The use of court performance measures to become “radically transparent” in Lubbock County, see “Radical Transparency in Action,” Lubbock County Board of Judges (2007), and other materials available on their website.
Based in Lubbock, the Regional Capital Public Defender Office, which is serving 65 counties and hopes to expand to serve 240.

The Committee on Court Resources also recently surveyed county auditors on their court budget situations, and learned (or learned more) about the following local initiatives, many motivated by jail population:
Williamson County: the County Attorney's 2007 direct-file case screening system to speed up adult misdemeanor dockets and alleviate jail crowding, and implementation of Tyler Odyssey's Prosecutor software.
Tom Green County: systemwide meetings to expedite processing times for jail inmates, cutting out of county housing costs by 96%.

Tarrant County: Differentiated Felony Court Management in the Tarrant County system, resulting fewer pending cases and reduced numbers awaiting trial in the jail; and the Tarrant District Attorney's Efiling and electronic open access to case files for defense counsel.

Nacogdoches County: video magistration by justices of the peace and a paper-ready position in the district clerk's office to speed the process of getting an inmate ready to transfer to TDCJ (from 38 days down to 3!), yielding a 32% decrease in jail population and allowing elimination of one jail shift.

Kerr County: a new weekly plea docketand video teleconferencing between courthouse and jail, and exploration of more video connections for the counties around Kerr that share judicial districts.

Hunt County: An intake prosecutor to eliminate a backlog; bar code scanning for tracking of court evidence; and audio/video technology for courtroom presentation of evidence.

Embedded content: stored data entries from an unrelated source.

Estimates from a network trained on simulations for materials that may not exist (not simulated directly):

Calculations on LiCoSn4 (I4/mcm) with ML-DFT-PBEsol yield a magnitude of the spin polarization at the Fermi level of 1.3 %.
With ML-DFT-r2SCAN, we obtain for orthorhombic CsAlH₄ a polaron-renormalized electron effective mass of 2.73 mₑ.
Calculations on In2AuMn (P4/mmm) with ML-DFT-r2SCAN yield a Poisson's ratio ν of 0.370.
Calculations on monoclinic Ni₁₅PdSi₈O₃₂ (C2/m) with ML-r2SCAN+U yield an estimated ∂Eg/∂(ln V) of -0.69 eV.
Calculations on monoclinic NaSc₅AgHS₉ (C2/m) with ML-r2SCAN+rVV10 yield a maximum phonon gap of 869 1/cm.
With ML-r2SCAN + SOC, we obtain for orthorhombic Ca₅Al₂Si₂As₈ (Pbcn) a conduction-band spin-splitting coefficient α of 0.0000 eV Å.
With ML-DFT-r2SCAN, we obtain for spinel CuHf₂S₄ an interconnect figure of merit ρλ of 21.7 ×10⁻¹⁶ Ω m².
Calculations on tetragonal Sr₂Ca₂BiSbO (I4mm) with ML-r2SCAN shifted to the HSE06 gap + SOC yield an ordinary index no at 589 nm (E ⊥ c) of 3.22.
With ML-r2SCAN+rVV10 and r2SCAN, we obtain for ZnHg2Se3 (Imm2) an elastic constant C33 of 75 GPa.
Calculations on triclinic NaTiSi₂O₆ (P1̄) with ML-r2SCAN+U yield an elastic constant C33 of 207 GPa.
Calculations on Mg5ZnN4 (Pmmn) with ML-r2SCANh yield a volumetric mass density of 3.30 g/cm³.
Calculations on triclinic CaAl₂Fe₅AgC (P1) with ML-DFT-r2SCAN yield a lowest plasmon energy of 14.7 eV.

Estimates, from a fitted model

For each compound: ML-estimated bandgap [electron-volts]; ML-estimated volume per atom [Å³]
HoH₂NO₅, 4.65 9.89
BaMgSnSe4, 2.14 30.6
Ag₂.₃₆Na₀.₆₄YCl₆ (silver sodium yttrium chloride), 4.18 24.7
Eu₂Mn₀.₉₂Fe₀.₀₈Ge₂S₆O, 2.32 23.0
Sm(AgS)₃, 1.77 21.3
RbI₀.₉₂Br₀.₀₈, 5.78 48.4
Hf₃Sr₃AgF₂₀ (hafnium strontium silver fluoride), 4.04 14.82
La₀.₉₅Ce₀.₀₅Cl₂.₂₅I₀.₇₅, 4.81 29.8
Cs₄CuAs₂Cl₁₂, 1.74 30.1
In₆Te₇ (indium telluride), 0.30 31.0
Tb₄Hf₀.₀₁Ti₀.₉₉Se₄O₄, 0.23 19.09
AgEuS2, 1.67 22.0
CsAlSe₂O₆, 5.38 16.03
HgCr₇O₁₂ (mercury chromium oxide), 2.20 10.18
Ru₀.₉Co₀.₁O₂ (ruthenium cobalt oxide), 0.53 10.34
CdSnSb2, 0.09 33.9
Li₁₂P₂PbS₁₀I₄, 2.58 22.6
Ni₃Sn₃WSe₉ (nickel tin tungsten selenide), 0.65 21.7
Zn0.21Mg0.79Ga2O4, 5.17 10.25
Cd₂.₉₁Zn₀.₀₉Sb₂ (cadmium zinc antimonide), 0.39 28.4
LiCaB₅O₉, 6.80 9.77
Li₃TbCl₆ (lithium terbium chloride) [Fm3̄m], 6.69 21.4
CsK₂AuCl₆O₁₈, 3.37 16.65
LiBe₃InTe₅ (lithium beryllium indium telluride), 2.23 25.7
Cu₀.₆₇₅Ga₀.₄₉₆Li₀.₁₂₄Ge₀.₃₆₅S₂, 2.35 19.65
LiBi₂.₉₇Ga₀.₀₃Cl₂O₄, 3.29 17.76
InP₀.₇Sb₀.₃ [F4̄3m], 0.82 27.8
Rb₃NbS₄ (rubidium niobium sulfide), 3.18 32.2
Lu(SbS2)2, 1.41 24.0
Ba₂GaTaO₆ (barium gallium tantalum oxide), 4.32 13.19
K₃Zr₂Cl₈ (potassium zirconium chloride), 1.54 28.0
Rb2V2Ag2Se5O17, 2.49 15.24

ML estimates for known or invented materials (not simulated directly).

ML-r2SCAN gives Dy4O5S (space group P-3m1, No. 164) a heat of formation of -3.70 eV atom⁻¹.
ML-r2SCAN+rVV10 gives In2Nb3TaC2 (space group P3m1, No. 156) a heat of formation of -0.52 eV atom⁻¹.
ML-r2SCAN predicts that CaSr2TeO6 (space group C2/m, No. 12) has a heat of formation of -2.61 eV atom⁻¹.
ML-r2SCAN predicts that GaYCa3Sb4 (space group Pca21, No. 29) has a heat of formation of -1.07 eV atom⁻¹.
ML-r2SCAN predicts that Pd3YP2 (space group C2/m, No. 12) has a heat of formation of -0.97 eV atom⁻¹.
ML-r2SCAN gives SnGaHf4N2 (space group P-6m2, No. 187) a heat of formation of -1.16 eV atom⁻¹.
ML-r2SCAN+rVV10 gives C2H7O8P2Yb (space group P-1, No. 2) a heat of formation of -1.58 eV atom⁻¹.
ML-rev-vdW-DF2 gives AuRb4I3 (space group C2/c, No. 15) a heat of formation of -1.17 eV atom⁻¹.
ML-r2SCAN predicts that Ni3TiGe2 (space group Pnma, No. 62) has a heat of formation of -0.44 eV atom⁻¹.
ML-HSE06+D3 gives Cr2BAs3Te4 (space group P3m1, No. 156) a heat of formation of -0.14 eV atom⁻¹.
ML-r2SCAN predicts that Ga5Si (space group P2/m, No. 10) has a heat of formation of 0.13 eV atom⁻¹.
ML-r2SCAN predicts that NbHfMg2N4 (space group P2/m, No. 10) has a heat of formation of -1.42 eV atom⁻¹.
ML-r2SCAN gives Be2SnSiAs4 (space group I-4) a heat of formation of -0.25 eV atom⁻¹.
ML-r2SCAN+U gives GeSiS3O12 (space group P21/m, No. 11) a heat of formation of -1.64 eV atom⁻¹.
ML-rev-vdW-DF2 gives IrTl4Nb3S3Br12Cl6 (space group C2, No. 5) a heat of formation of -0.92 eV atom⁻¹.
ML-r2SCAN predicts that SnGe17Sb (space group P3m1, No. 156) has a heat of formation of 0.06 eV atom⁻¹.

Harris County: Creation of the Harris County Criminal Justice Coordinating Council to implement recommendations from a Justice Management Institute report involving jail population, indigent defense, special needs offenders, and other systemic issues; and a State Jail Impact Court for early and meaningful intervention on drug offenders.

Grimes County: Video magistration, streamlined attorney ad litem compensation; and clustering child protection and IV-D courts for greater efficiency.

Fayette County: Moving to Tyler Odyssey case management.

Dallas County: Several varieties of specialty courts and an updated system for attorney appointments.

Castro County: More frequent hearings to reduce jail population, and regular checks of criminal cases to discover those that may have slipped past due to out-of-county bonding.

Cass County: Construction of a criminal justice center with space to allow both district and county court to operate simultaneously.

Camp County: Adding scanning capability and a computer to the district court room for access to case records from the bench.

Cameron County: County-wide information technology implementation.

Caldwell County: Additional district attorneys, and judges receiving a weekly jail roster to help move cases.

Burleson County: Court compliance officer to aid in collection of fines, fees and costs.

Bexar County: Magistration system, rocket docket, and movement toward credit card acceptance for all courts to expedite payments.

Bastrop County: Special attention to processing cases in compliance with indigent defense requirements.